There are more ways to share information today than there has been in the history of mankind. As a photographer, your options are practically limitless. You can hop on Facebook, Twitter, Flickr, Myspace, Photobucket, and plenty of others. They all allow you to upload your favorite photos and share them with your friends. So much of this is going on that it seems as though a new way to share pictures gets invented and released to the public every week. Considering this, I think it's a much more fruitful endeavor to tell you about some of my favorites instead of going over all of your options.
Flickr Is Essential. No More Questions.
If you are a photographer and you don't have a Flickr account, drop everything you are doing and sign up for one right now. Flickr is one of the most well known online photo publishing and sharing platforms available. It excels in quality, allowing you to upload your best photos at the original size and file settings from your camera. If you want to, you can allow your friends, family, or any random Internet surfer to view, download, and print any of your full size photos.
There is another benefit to having a Flickr account. Flickr is syndicated throughout the entire internet. You can easily integrate your Flickr account with your Facebook, Twitter, or your blog. That way, you won't have to go through the trouble of posting your photos to multiple social media accounts. You can simply post them to Flickr, and they will automatically appear on everything else.
Facebook For All Of Your Other Friends
Facebook is the next best way to share your photos with your friends. It's great because you don't have to tell everyone that you just put up a new set of photos. You simply upload them and they appear in your news feed. You can even tag your friends in your photos. Once you do this (it only takes a few minutes), Facebook will send an email to everyone you tagged so they can see themselves in your photos.
This is a bit of a digression, but you’ll know your friends love your photography when they consistently use your photos as their profile pictures. It’s yet another way to get more exposure as a photographer. Almost everyone has a Facebook profile these days.
There is only one downside to posting your photos on Facebook. Because so many people post tons of photos to Facebook, the site has to impose quality restrictions. The typical Facebook photo is only 600 pixels wide by 400 pixels tall with 72 dots per inch. This is a very limited resolution when you want to show off the fine details in your photos. As is always the case, you need to weigh the pros and cons of using Facebook. I like to quickly upload my photos just after a shoot so my friends know what I’ve been up to. The ones who are really interested in my photography will go look at my photos on Flickr anyway.
The Paid Alternatives
Flickr is great because it's free. However, there are a number of other places online that give you more storage and more control over your photos. They're not free, but as they allow me to upload my original full-size photo to their site, I also use them as one of my backups.
Of course, you’re going to want to print your photos as well.
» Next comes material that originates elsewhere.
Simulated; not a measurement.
{"formula": "Co3NiSi8", "space_group": "Pm-3m", "property": "Raman spectrum", "method": {"name": "harmonic modes at Γ, from force constants by perturbation theory in r²SCAN", "program": "The DFT code, with our own scripts for the modes and their symmetries", "known_error": "In our tests on 8 metals, half of 23 measured Raman lines were met within 2.1%, but three were 13 to 15% off."}, "notes": ["The lines' areas aren't calculated.", "The k-points can move a metal's low modes far: in our tests a denser mesh raised one by half in one metal, and made a large imaginary one real in another."], "caution": "Some of these results are doubtful; see the notes after them.", "structure": {"cell": {"a": 5.324}, "sites": [["Co", "3c", 0, 0.5, 0.5], ["Ni", "1a", 0, 0, 0], ["Si", "8g", 0.2521, 0.2521, 0.2521]], "relaxed_in": "r²SCAN", "starting_structure": "an ordered model of a disordered alloy, made by putting other elements into a structure from the Materials Project or the Crystallography Open Database and relaxing it with the learned potential PET-OMat"}, "values": {"lines_allowed_by_symmetry": 4, "strongest_line_cm-1": null, "strongest_line_percent_of_area": null, "strongest_line_efficiency_1e-9_per_cm_per_sr": null, "total_efficiency_1e-9_per_cm_per_sr": null, "lines": [{"frequency_cm-1": 276, "symmetry": "T2g", "kinetic_energy_and_motion": "Si 100%; stretches Ni–Si and Co–Si"}, {"frequency_cm-1": 335, "symmetry": "T2g", "kinetic_energy_and_motion": "Si 100%"}, {"frequency_cm-1": 398, "symmetry": "A1g", "kinetic_energy_and_motion": "Si 100%; stretches Ni–Si"}, {"frequency_cm-1": 410, "symmetry": "Eg", "kinetic_energy_and_motion": "Si 100%; stretches Co–Si"}], "optical_modes_by_where_symmetry_allows_them": {"Raman": "A1g + Eg + 2T2g", "infrared": "4T1u", "neither Raman nor infrared": "A2u + Eu + T1g + 2T2u"}}, "ground_state": {"method": "r²SCAN", "program": "dft", "energy_above_hull_meV_per_atom": 0, "magnetic_order": "none"}, "notes_on_the_results": {"notes": ["In r²SCAN the crystal has no gap, so any laser would be in resonance.", "A separate calculation of its harmonic spectrum, by frozen waves, found no imaginary mode at its own wavevectors."]}, "run_times": {"this_property": ["r²SCAN DFPT Γ-point phonons with their ground state (12 atoms, 686 k-points): 3.7 min on 16 vCPUs (AMD EPYC)."]}}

There are a ton options for doing this, especially if you have a Flickr account or a Mac. Those of you who have an Apple machine can use iPhoto to order all kinds of prints through your iTunes account. You can order calendars, photo books, and coffee mugs.
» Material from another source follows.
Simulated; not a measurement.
{"series": "The resistance of grain boundaries in CoSi2 (fluorite): twist on (111)", "what_changes": "the twist angle. A member keeps its usual name, which may be another description of the same boundary.", "about": "These values are gathered from the members' own records, and the series may have further members that aren't given here. A pair of members is compared in the methods that have both. The methods disagree on it if two put it in opposite orders, each by more than any stated margin, and it's otherwise too close to tell if one is within that margin. Signs are counted likewise. A percentage is null where the mean size is within the margin. Agreement between methods doesn't show that they're right.", "quantities": [{"quantity": "the specific resistance at 300 K, in fΩ m²", "methods_and_checks": ["Landauer transmission from plane-wave DFT, in r²SCAN, PBEsol and LAK (the meta-GGA of Lebeda, Aschebrock and Kümmel), across one flat, ordered boundary that r²SCAN relaxed from potentials' proposals. The resistance leaves out the perfect crystals' ballistic one. We found no usable measurement of the resistance of a boundary or fault in such a compound. On elemental metals' clean boundaries this method missed its lab check, as in earlier studies, since real polycrystals resisted up to several times as much."], "members": [{"member": "Σ21 (111) twist boundary, at 21.8°", "r²SCAN": 1.87, "PBEsol": 1.77, "LAK": 1.96}, {"member": "Σ7 (111) twist boundary, at 38.2°", "r²SCAN": 1.96, "PBEsol": 1.81, "LAK": 2.1}], "agreement": {"margin": 0.02, "all methods": {"on_each_member's_sign": {"agree": 2, "disagree": 0}, "on_each_pair's_order": {"agree": 1, "disagree": 0}}, "PBEsol against r²SCAN": {"on_each_member's_sign": {"agree": 2, "disagree": 0}, "on_each_pair's_order": {"agree": 1, "disagree": 0}, "mean_difference": -0.125, "mean_absolute_difference_as_percent_of_the_mean_size": 6.5, "mean_absolute_difference_in_changes_between_members_as_percent_of_their_mean_size": 55.6}, "LAK against r²SCAN": {"on_each_member's_sign": {"agree": 2, "disagree": 0}, "on_each_pair's_order": {"agree": 1, "disagree": 0}, "mean_difference": 0.115, "mean_absolute_difference_as_percent_of_the_mean_size": 6.0, "mean_absolute_difference_in_changes_between_members_as_percent_of_their_mean_size": 55.6}}}]}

Flickr users can do the same with their photos. While you are viewing a photo, there is an option to purchase prints through Snapfish. Click on it, and you’ll be taken to an online store where you can order more than what is currently available through Apple’s iPhoto. Some of these options will really showcase your work. You can get a canvas print of your favorite photo, a photo skin for your laptop, a custom cutting board, and much more. The options are nearly endless for Flickr users. That’s why you need to get a Flickr account right now!
Another option is to make money from others using your photos. There are dozens of sites that help you with this as well. I go into my recommended options in my Camera Fortune series.
I haven’t even gone into all of the other ways to share your photos. Apple just released the iPad, a portable device that makes photo presentations extremely easy. You just hand it over to your friends, and they can swipe their fingers across your pictures to browse through them. It’s just like giving them a printed photo album.
What is your favorite photo sharing method? If you have a new one, I’d love to know about it. I’m continually amazed by all of the options photographers have these days.